Do any of your steps need multiple PDB files and for them to be in the same directory? Then you should have an output of type: Directory; in CWL we do not pass file/directory paths around as strings, as that would break during distributed execution when there is not a shared filesystem.
Or are you thinking more about presenting the final outputs? In that case, the CWL way would be to have individual type: File outputs from steps. Possibly combining them into a directory later, if truly needed.
This prints $(runtime.outdir) as string and not its value; And below code says the baseCommand` field is not valid because tried array of but
try.cwl:24:5: item is invalid because the value is not string
And in addition to this I would like to pass the file as argument/input only if it exists because if file does not exists it gives me error like
[Errno 2] No such file or directory
baseCommand only accepts static strings, once you have a dynamic element you have to start using arguments for it and all remaining elements of the command line (including other static elements). Likewise valueFrom is valid as part of an arguments element, but not in baseCommand.
My workflow consists of multiple iterations and as loops are not implemented in CWL yet. I am writing the workflow for a single iteration and creating the parameter file at the end of each iteration which will be used by the next iteration again.
And for every iteration, I have to check the files from the Results directory, if it exists already read and append data to the current iteration file, if not create an empty file (to avoid the File not found error).
And that was the reason I was not staging files but accessing them through an absolute path. And for the very same reason, I wanted to define the ENV_VAR at the workflow level, so I don’t have to pass the same arguments most of the time and it might be easier for users to run it without much knowledge of CWL.
I am not putting the same code for the number of iterations I want to run, which was the solution I found in one of the posts because I want it to be dynamic and for different use cases the number of iterations are different.
Using path strings instead of File or Directory inputs/outputs will eventually cause you a big problem as it violates a core element of the CWL data model. Distributed execution, using caching, provenance recording, and other scenarios will likely break.
Maybe you can modify your loop handling logic (outside the CWL workflow) to merge results and produce the inputs for the next iteration instead of doing that at the end of your CWL workflow?
Then your CWL workflow can use proper File and/or Directory inputs and outputs.
We are actively discussing how to design a loop feature for CWL, so if you can share more details about your situation then that would be very helpful.

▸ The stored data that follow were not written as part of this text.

## amorphous Al–As–Se (5 at.% Al, 9 at.% As and 86 at.% Se)
ML-r2SCAN+D3 results
remark: a learned potential made the glass
estimated band gap (tail states excluded): 1.56 eV

## monoclinic ordered Sr<sub>1.5</sub>Ca<sub>1.5</sub>SnSe<sub>3.5</sub>S<sub>0.5</sub> (Pc)
ML-r²SCAN results
α<sub>V</sub>/3 at 300 K: 14.5 10⁻⁶/K

## amorphous Si-La-Al-O-N (cation ratio Si:La:Al = 76:13:11, N/(N+O) = 0.34)
ML-r2SCAN+rVV10 results
remark: a learned potential made the glass
formation energy: -2.40 eV per atom

## tetragonal Hg1 S4 Sn1 Tl2 (I-42m)
ML-r2SCAN and r2SCAN+rVV10 results
electronic dielectric constant: 7.75

## tetragonal O4 Pd1 Ti1 (I4<sub>1</sub>md)
ML-HSE results
electronic dielectric constant: 8.0

## crystalline NbTaC2 on amorphous HfO2 with 2 O/nm² between them
ML-r²SCAN results
remark: a learned potential made the glass; this method failed a lab check
effective work function: 4.81 eV

## cubic Ba4 Cs3 O12 W1 (Im-3m)
ML-r2SCAN+U results
estimated energy band gap: 0.00 eV

## rhombohedral B6 Ba6 Ca1 O18 Sn1 (R-3)
ML-r²SCAN results
electronic dielectric constant: 3.16

## rhombohedral As2 Hg1 Li4 (R-3m), (0001) slab
ML-r2SCAN+rVV10 results
ionization energy: 3.70 eV

## monoclinic cupric tungstate (CuWO<sub>4</sub>) (C2/c)
ML-r2SCAN+U results
CBM effective mass: 7.4 m_0

## cubic Ag1 Bi4 In3 Mg1 (P-43m)
ML-r2SCAN+rVV10 results
estimated energy band gap: 0.00 eV

## junction between GaAs and In<sub>0.5</sub>Al<sub>0.1875</sub>Ga<sub>0.3125</sub>As, coherently strained to (001)-oriented GaAs
ML-HSE06 + SOC results
remark: this method failed a lab check
VBO (GaAs − In<sub>0.5</sub>Al<sub>0.1875</sub>Ga<sub>0.3125</sub>As): -0.07 eV

## orthorhombic aluminum oxide iodide (AlOI) (Pca2<sub>1</sub>), (320) slab
ML-r2SCAN+rVV10 results
ionization energy: 6.01 eV

## orthorhombic Ac4 Ga1 N5 (Cmc2<sub>1</sub>)
ML-r2SCAN+rVV10 results
CBM effective mass: 0.43 m_0

## amorphous Ga–Sb–Te–S (10 at.% Ga, 11 at.% Sb, 19 at.% Te and 60 at.% S)
an ML model of a learned potential results
density ρ: 3.86 g/cm³

## ErAs/AlN(000-1) Schottky contact
ML-r2SCAN with HSE06 band edges results
remark: this method failed a lab check; 4f levels left out
n-type Schottky barrier: 2.66 eV

## orthorhombic N4 Sr3 W1 (Pmn2<sub>1</sub>), Li atom occupying a Sr lattice site (Li<sub>Sr</sub>), in the growth limit that most favours this defect
ML-r2SCAN with HSE06 band edges results
remark: further charges may be stable
formation energy with the Fermi level at midgap: 1.30 eV

## Pt(O) alloy at 500 K
ML-r²SCAN results
ΔG<sub>seg</sub> at grain boundaries: -0.55 eV

## Sb (R-3m), dilute W solute
ML-r2SCAN+rVV10 results
solution enthalpy referenced to the pure solute element: 3.23 eV

## monoclinic Au3 Hg1 Sr2 (Cm), (100) slab
ML-r2SCAN+rVV10 results
γ<sub>surf</sub>: 0.83 J m-2

## In(101) on CaTiO3(001) (orthorhombic perovskite structure)
ML-r2SCAN+rVV10 results
remark: this method failed a lab check
ideal work of separation (W<sub>sep</sub>): 0.60 J m-2

## K2Rb2Mg2Te3O (Cm)
ML-r²SCAN results
estimated energy band gap: 2.70 eV

## junction between In<sub>0.625</sub>Ga<sub>0.375</sub>As<sub>0.6875</sub>P<sub>0.3125</sub> and In<sub>0.125</sub>Al<sub>0.625</sub>Ga<sub>0.25</sub>As<sub>0.5</sub>Sb<sub>0.5</sub>, coherently strained to (001)-oriented InP
ML-HSE06 + SOC results
remark: this method failed a lab check
VBO (In<sub>0.625</sub>Ga<sub>0.375</sub>As<sub>0.6875</sub>P<sub>0.3125</sub> − In<sub>0.125</sub>Al<sub>0.625</sub>Ga<sub>0.25</sub>As<sub>0.5</sub>Sb<sub>0.5</sub>): -0.26 eV

## orthorhombic In1 Re1 Rh2 (Cmcm)
ML-r²SCAN results
shear modulus G: 83 GPa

A complete copy of your workflow and the loop logic with example inputs and expected outputs would be the best; but if you can’t share the data or code then maybe you can describe it enough thay we can build a mock version together.
For the moment, I can not share many details; but here’s the brief overview of the workflow I’m trying to build:
I create several files in the first iteration of the loop using variables(string as a file name) specified by a user (considering the user might want to change the names accordingly)
And some of these files I need in the next iterations to keep track of everything. So now I have to give the filenames as strings for the first iteration and File for the next iterations.
I am not sure whether we can check if a file already exists using CWL and create an empty file if it does not exist. If this feature is already there, then it would most probably solve my problem of working around with filenames as strings.
Another workaround is to simply stage the whole result directory but that would not be a wise decision because file size is quite large.
Thank you @mrc
I am almost in the final stage of the workflow, so I’ll try to finish it and hopefully, I will be able to share the code and everything to build a test case for loops.
How may I implement the default value from this example for File? I am trying to access the file from it’s location and read it inside the tool?
Just an additional comment would be add writable= true in if statement to create a file from string with read, write access. Without the writable option, it create files with read access only.